Doc. No.: N1379
Date: 2009-04-01
Reply to: Clark Nelson
Phone: +1-503-712-8433
Email: clark.nelson@intel.com

WG14 liaison statement concerning ATOMIC_FLAG_INIT

The C++ CD contains the following statement:

A program that uses an object of type atomic_flag without initializing it with the macro ATOMIC_FLAG_INIT is ill-formed.

A type for which explicit initialization is necessary is not unprecedented for C++; reference types and class types with an explicitly-declared constructor but no default constructor are examples. However, a requirement like this would be unprecedented for C, which has no kind of type for which explicit initialization is required.

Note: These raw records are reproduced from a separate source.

Calculated properties

According to harmonic transition-state theory on RPBE//rev-vdW-DF2, CH3OH* dissociation to CH3O* + H* on the CoSi(100) surface exposing both Co and Si has a log10 k_fwd (s⁻¹) at 200 °C of 5.1, a log10 k_fwd (s⁻¹) at 300 °C of 6.4, a log10 k_fwd (s⁻¹) at 400 °C of 7.3, a log10(k_rev/s⁻¹) at 300 °C, per site at unit coverages of 3.0 and a log10 of the reactive sticking coefficient at 300 °C of -8.0.

According to r2SCAN, dangling bond on a silicon atom with two nitrogen and one oxygen nearest neighbors, in the vicinity of the Si2N2O/Si(001) interface (3.4 Å into the amorphous Si2N2O from interface 2, total charge 0, reaction: Si• + H2 → Si-H + H) (remark: one path at one site in one model; the released atom ends up bonded, not free; not checked against measurements) has a ΔE‡ (forward) of 0.79 eV.

According to r²SCAN-D4/SMD//B3LYP-D4 with no outer waters, the aqueous equilibrium [Ni(H2O)6]²⁺ + H2NSO3⁻ ⇌ [Ni(H2NSO3)(H2O)5]⁺ + H2O (ligand, in any protonation state: sulfamate) (remark: the same calculation in ωB97M-V/SMD missed its lab check; the method's mean absolute error on like measurements is 8.8 log units; a structure keeps a stray imaginary mode) has a log K for binding at 25 °C of 4.9.

According to RPBE on rescaled rev-vdW-DF2 geometries, B_Rh in the outermost atomic layer of Rh(110) (B does not stay on-site when relaxed) (remark: the same calculation in rev-vdW-DF2 missed its lab check on pure metals) has a substitutional impurity formation energy (μ_B set by gaseous BH3 minus 3/2 H2, μ_Rh by bulk solid Rh) of -1.20 eV and an energy of segregation from the corresponding site 5.2 Å deep to this site (negative if favorable) of -1.22 eV.

At the r²SCAN+rVV10 level, Ca-doped polar orthorhombic HfO2 (Pca2₁) with Ca on 3.12% of cation sites and charge-compensating vacancies on 1.56% of O sites (unstressed, one Hf31CaO63 SQS, uniform polarization inversion, SA-type oxygen displacement across the cation planes, Pbcm structure on the path) (remark: not checked against measurements) shows a polarization switching barrier of 165.7 meV per formula unit, a ΔE between final and initial polarization states, E_final − E_initial, with dopants kept on their original sites of -0.1 meV per formula unit and a P_s = ΔP/2 along the c axis of 66.4 μC cm⁻².

According to PBEsol on HSE06 geometries, the B_Si–S_Si center in diamond cubic silicon (charge 0, spin 1/2, about C3v symmetry, nucleus: Si with 4 Si at 2.36 Å, 9.33 Å from the atom with the most spin, mean of 3 alike) (remark: probably depends on the cell's size) has an atomic spin population (Voronoi partitioning) of 0.005 electrons.

According to optB86b-vdW on r²SCAN geometries, Ti solute in orthorhombic molybdenum mononitride (#62) (rich limits from the elemental reference phases or the onset of spontaneous vacancy formation, neglecting secondary compound phases) (remark: not checked against measurements; the perfect host can distort, which makes this less sure; this route is in doubt) has an equilibrium activation energy for diffusion by the interstitial mechanism, relative to its most stable site (Mo-rich limit) of 9.27 eV and an equilibrium activation energy for diffusion by the interstitial mechanism, relative to its most stable site (N-rich limit) of 10.34 eV.

According to LDA on PBEsol geometries, randomly placed Ni atoms on Si sites in NiSi2 (Fm-3m) (5.8 per 100 lattice sites, or 9% of the Si sites) has a DOS at E_F of 0.29 states/(eV atom).

At the HSE06 level, Sc-doped, O-deficient Pca2_1 HfO2 with Sc on 6.25% of cation sites and O vacancies on 1.56% (charge-compensating) plus 1.56% (uncompensated) of the O sites (zero pressure, one Hf30Sc2O62 SQS) (remark: not checked against measurements) shows a calculated VBM–CBM gap (counting any defect levels) of 2.48 eV.

At the HSE06 level, Ge_Hf in monoclinic HZO (#7) (polar orthorhombic phase, Hf and Zr in alternate (001) planes, charge -1, spin 1/2, about C1 symmetry, nucleus: O with 1 Ge at 1.93 Å, 1 Hf at 2.07 Å and 1 Zr at 2.19 Å, 1.93 Å from the atom with the most spin) (remark: this charge is never the stable one) shows a ¹⁷O principal hyperfine coupling constant (smallest in magnitude) of -42.0 MHz, an intermediate-magnitude principal value of the ¹⁷O hyperfine tensor of -42.3 MHz, a largest-magnitude principal value of the ¹⁷O hyperfine tensor of -77.4 MHz and an A_iso^core(¹⁷O) of 8.97 MHz.

According to HSE06 on r²SCAN geometries, an O atom (bonded to 2 In and 1 Zn; 2.98 Å from the defect) at an O vacancy holding one H (charge +1; as H on metal; the missing O was bonded to 3 In; nearest metals In at 2.1 Å, In at 2.2 Å, In at 2.4 Å, In at 3.1 Å and In at 3.2 Å) in amorphous In-Ga-Zn oxide (In:Ga:Zn = 4:2:3) (remark: such values missed their lab check; a learned potential made the glass) has a ¹⁷O quadrupole coupling C_Q (eQV_zz/h) of 5.70 MHz.

According to TASK on r²SCAN geometries, Ge-doped GaAs (F-43m, 3.4×10²⁰ cm⁻³, 1.56% of Ga sites substituted) (periodic neutral impurities, r2SCAN lattice of the undoped host, spin-orbit coupling neglected) (remark: not checked against measurements; the conduction band edge is ill-defined) has a doping-induced shift of the lowest level of the split conduction band edge of -0.214 eV, a spectral weight of the lowest level of the split conduction band edge of 49 %, a ΔE_C on doping, 2nd-lowest sublevel of the split edge of 0.102 eV and a spectral weight of the second-lowest sublevel of the split CBM of 48 %.

At the r²SCAN + a Boltzmann size-effect model level, MnP-type palladium monosilicide ((001) surface orientation, in-plane transport direction orthogonal to [010], no grain boundaries, purely diffuse surface scattering) (remark: not checked against measurements; its bulk resistivity comes from a calculation that missed its lab check) shows a resistivity of a 5 nm wide square wire at 295 K of 24.6 micro-ohm cm, a resistivity of a 10 nm wide square wire at 295 K of 18.6 micro-ohm cm and a resistivity of a 20 nm wide square wire at 295 K of 15.4 micro-ohm cm.

At the ωB97M-V//ωB97X-D3(BJ) level, the gas-phase dissociation Me2NNH2⁺ → (CH3)2NNH + H⁺ (parent molecule: 1,1-dimethylhydrazine) (remark: not checked against measurements) shows an E_diss at 0 K of 9.64 eV.

According to ωB97M-V/SMD//B3LYP-D4, the cleavage of the Si–Si bond in the Si cluster model Si(SiH3)3-SiH3 by HF in water (3 additional explicit H₂O, etchant at 1 mol L⁻¹, alternative pathway (direct, no adduct) rather than the lowest found) (remark: this method missed its lab check) has a Gibbs free energy of activation ΔG‡ at 25 °C for the greatest climb from the reactants or any previously reached minimum of 148.6 kJ mol⁻¹.

According to harmonic transition-state theory on RPBE//rev-vdW-DF2, decomposition of adsorbed Al(CH3)3 to adsorbed Al(CH3)2 and adsorbed CH3 on the Co(0001) surface (remark: it probably has a faster way to split; no saddle, as the path falls straight to the products; a reactant or product has no intact minimum) has a log10(k_rev/s⁻¹) at 300 °C, per site at unit coverages of 8.2.

According to HSE06, B on Si's site next to a vacancy of Si in 4H-SiC (P63mc) (in the lowest form on its migration path) (remark: a rival form or path lies close; the supercell may bias an open shell's anisotropy; not checked against measurements) has a minimum principal component of the elastic dipole tensor for q = 0 (positive = expansive) of -36.8 eV, an intermediate eigenvalue of the elastic dipole tensor in charge state 0 (positive for lattice expansion) of -15.6 eV and a largest principal value of the elastic dipole tensor in charge state 0 (positive for lattice expansion) of -7.4 eV.

According to rev-vdW-DF2 on r²SCAN+rVV10 geometries, one Al atom on a free-standing h-BN sheet, one layer thick, with a 21.8° grain boundary built from 5-7 dislocation cores with B-B bonds (remark: the same calculation in r2SCAN+rVV10 missed its lab check) has an E_bind at the most favourable binding site, free-atom reference, positive when bound of 1.17 eV, a saddle-point energy for permeation relative to the free atom of 2.08 eV, a lowest-energy-site energy with respect to an adatom on the pristine monolayer of -0.85 eV and a transition-state energy for passing through the sheet, relative to an adatom on the pristine sheet of 2.40 eV.

According to rev-vdW-DF2, Ru–ring bond cleavage in Ru(cyclo[CH2CHCHCHCHCH])(C6H6)* on Ru(10-15) to give adsorbed Ru(C6H6) and adsorbed cyclo[CH2CHCHCHCHCH] has a breaking Ru-C bond distance at the TS of 3.14 Å, an absolute value of the transition-state imaginary frequency, frozen slab of 94 cm^-1, a transition-state net Bader charge of the adsorbate of -0.60 e and a zero-point energy contribution to the forward activation barrier of 0.03 eV.

At the r2SCAN level, 4H-SiC:As (P63mc, 1.56% of Si sites, [As] = 7.6×10²⁰ cm⁻³) (neutral dopant in a periodic supercell, quasi-cubic site with 4 C neighbors, undoped r2SCAN lattice parameters, 3m site symmetry, without SOC) (remark: not checked against measurements; another form is close in energy, and other methods may prefer it) shows an electron Fermi energy (E_F − E_c) with the donors replaced by host atoms and their electrons compensated by jellium of 0.290 eV.

At the HSE06-D3(BJ)//r²SCAN+rVV10 level, the ligand transfer O* + Hacac → O-H* + acac*, which hands acac to a top Mo atom (originally bonded to 6 O) on clean α-MoO3(010) (1.29 nm² supercell) (remark: not checked against measurements; the slab may be too thin) shows an activation barrier relative to the adsorbed state of 1.20 eV, a transition-state energy relative to the separated reactants of 0.82 eV, an E_b,rev of 0.48 eV and an overall activation barrier (maximum energy increase from any state to a subsequent one) of 1.20 eV.

At the RPBE ΔSCF on r²SCAN+rVV10 geometries level, an O atom (bonded to N) of intact adsorbed NO on pristine Cu(111) (areal coverage of 1.14 per square nanometer) (remark: not checked against measurements) shows a ΔBE(O 1s) vs. O bonded to 2 H in gas-phase H2O, after adding the work function Φ of the adsorbate-free surface of -4.68 eV.

At the r²SCAN+rVV10 level, layered hexagonal AlN doped with 33.3 cat% In, held flat (film constrained in plane to the (0001) net of the wurtzite phase, equibiaxial strain -1%, alloy modeled by one Al32In16N48 SQS) shows a mean Bader charge on Al atoms of 2.50 e, a mean Bader charge on In atoms of 1.61 e and a mean Bader charge on N atoms of -2.20 e.

According to r²SCAN+rVV10, clean NiSi(010) with adsorbed SF4, face indexed in Pnma with b the shortest axis (coverage 0.89 per nm², reacted: split into SF2 (on Ni) and 2 × F (on Si), 2 S-F bonds opened) (remark: not checked against measurements; the thin slab distorts; the surface is metastable, as it has a lower form; other products may be lower) has a reactive adsorption energy relative to the gas-phase molecule (negative = exothermic) of -5.68 eV.

At the ωB97M(2) with measured sublimation enthalpies and rev-vdW-DF2's formation energy of the solid level, the reaction 1/2 [Cu(iPr-amd)]2(g) + 3 Al(CH3)3(g) + 7/2 H2(g) → CuAl2(s) + Al(iPr-amd)(CH3)2(g) + 7 CH4(g) (iPr-amd: N,N'-diisopropylacetamidinate) (remark: the same calculation in ωB97M-V missed its lab check) shows a ΔH_r at 298 K of -6.24 eV.

At the r²SCAN on HSE06 geometries level, Ga_Sn in cassiterite (stannic oxide) (charge 0, spin 1/2, about C2v symmetry, nucleus: O with 2 Sn at 2.19 Å and 1 Ga at 2.20 Å, with the most spin) (remark: in a test radical the isotropic part was over 25% off the all-electron value) shows a ¹⁷O Fermi contact term of -78.9 MHz and an axial component of the ¹⁷O hyperfine tensor, (A∥ − A_iso)/2 of -101 MHz.

According to HISS, H interstitial in 3:2:1 (In:Ga:Zn) amorphous In-Ga-Zn oxide (remark: a learned potential made the glass; not checked against measurements; only 14 of 32 sites gave a value; in r2SCAN it would probably ionise first at some sites; a larger cell would probably lower r2SCAN's barrier at some sites) has a standard deviation over sites of the lowest single-hop barrier, charge -1, from H on metal to a hydroxyl of 0.37 eV.

According to ωB97X-D3(BJ), gaseous Ti(NMe2)(OH)3⁺ (doublet, cation of: (dimethylamido)trihydroxotitanium) has a d(Ti–N) of 2.081 Å, a distance between the central Ti atom and a coordinating O atom of 1.752 Å, a smallest angle subtended at titanium by its nitrogen and oxygen neighbours of 103 °, a maximum N-Ti-O angle of 105 °, a smallest angle subtended at titanium by two bonded oxygen atoms of 114 ° and a largest O–Ti–O bond angle of 115 °.

According to r²SCAN-D4//rev-vdW-DF2, solid Si6Cl12 (SMILES Cl[Si]1(Cl)[Si](Cl)(Cl)[Si](Cl)(Cl)[Si](Cl)(Cl)[Si](Cl)(Cl)[Si]1(Cl)Cl) (molecular solid, C2/c, 2 f.u. per primitive cell) (remark: the same calculation in rev-vdW-DF2 missed its lab check on differences between like compounds) has a sublimation energy at 0 K without ZPE of 93.7 kJ mol⁻¹, a molar enthalpy of sublimation at T = 298 K of 88.8 kJ mol⁻¹ and a D4 contribution to ΔE_sub (static) of 74.0 kJ mol⁻¹.

According to r²SCAN ΔSCF on HSE06 geometries, an N atom (bonded to 2 Si at 1.66 to 1.68 Å with an angle of 88°; 0.0 Å from the defect's centre; 1.3 Å into the amorphous Si3N4 from the interface) at an N dangling bond (backed by two Si) (charge -1; 1.3 Å into the amorphous Si3N4 from the interface) in a stack of SiO2 on Si3N4 (model 2) (remark: atoms' shifts narrowly missed their lab check; one small model of the interface) has a N 1s core-level shift with respect to the mean binding energy in the interior of a-Si3N4 without the defect of -2.18 eV.

At the binary-encounter-Bethe (BEB) theory on Hartree-Fock orbitals with an ωB97M-V threshold level, gaseous GaMe(NH3) (name: ammine(methyl)gallium) (remark: not checked against measurements) shows a Maxwell-averaged electron ionisation rate coefficient ⟨σv⟩ at T_e = 2 eV of 1.2e-15 m³/s, a Maxwell-averaged electron ionisation rate coefficient ⟨σv⟩ at T_e = 3 eV of 5.4e-15 m³/s, a Maxwell-averaged electron ionisation rate coefficient ⟨σv⟩ at T_e = 5 eV of 2.3e-14 m³/s and a Maxwell-averaged electron ionisation rate coefficient ⟨σv⟩ at T_e = 10 eV of 8.8e-14 m³/s.

According to harmonic transition-state theory on rev-vdW-DF2, Ir(CH2CHCH)* dissociation to Ir* + CH2CHCH* over Al/Ir-terminated IrAl(110) (remark: this method missed its lab check on barriers) has a log10 k_fwd (s⁻¹) at 200 °C of 0.3, a log10 k_fwd (s⁻¹) at 300 °C of 2.6, a log10 k_fwd (s⁻¹) at 400 °C of 4.2 and a log10(k_rev/s⁻¹) at 300 °C, per site at unit coverages of 10.1.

The rationale for the requirement of ATOMIC_FLAG_INIT is that, even though effectively all architectures usable in multi-processor systems have instructions suitable for implementing atomic_flag operations, there are some for which a zero-valued object would correspond to a flag in the set state, rather than a flag in the reset state. So a zero-initialized atomic_flag object will be in a different initial state on different architectures. However, this is not a fatal condition, since it still possible to initialize an atomic_flag by using atomic_flag_reset.

Therefore, it is more appropriate for the C standard simply to state the reality implied by the variety of existing hardware:

An atomic_flag that is not explicitly initialized with ATOMIC_FLAG_INIT is initially in an indeterminate state.

For the sake of compatibility between C and C++, WG21 should consider making the same change to the C++ standard.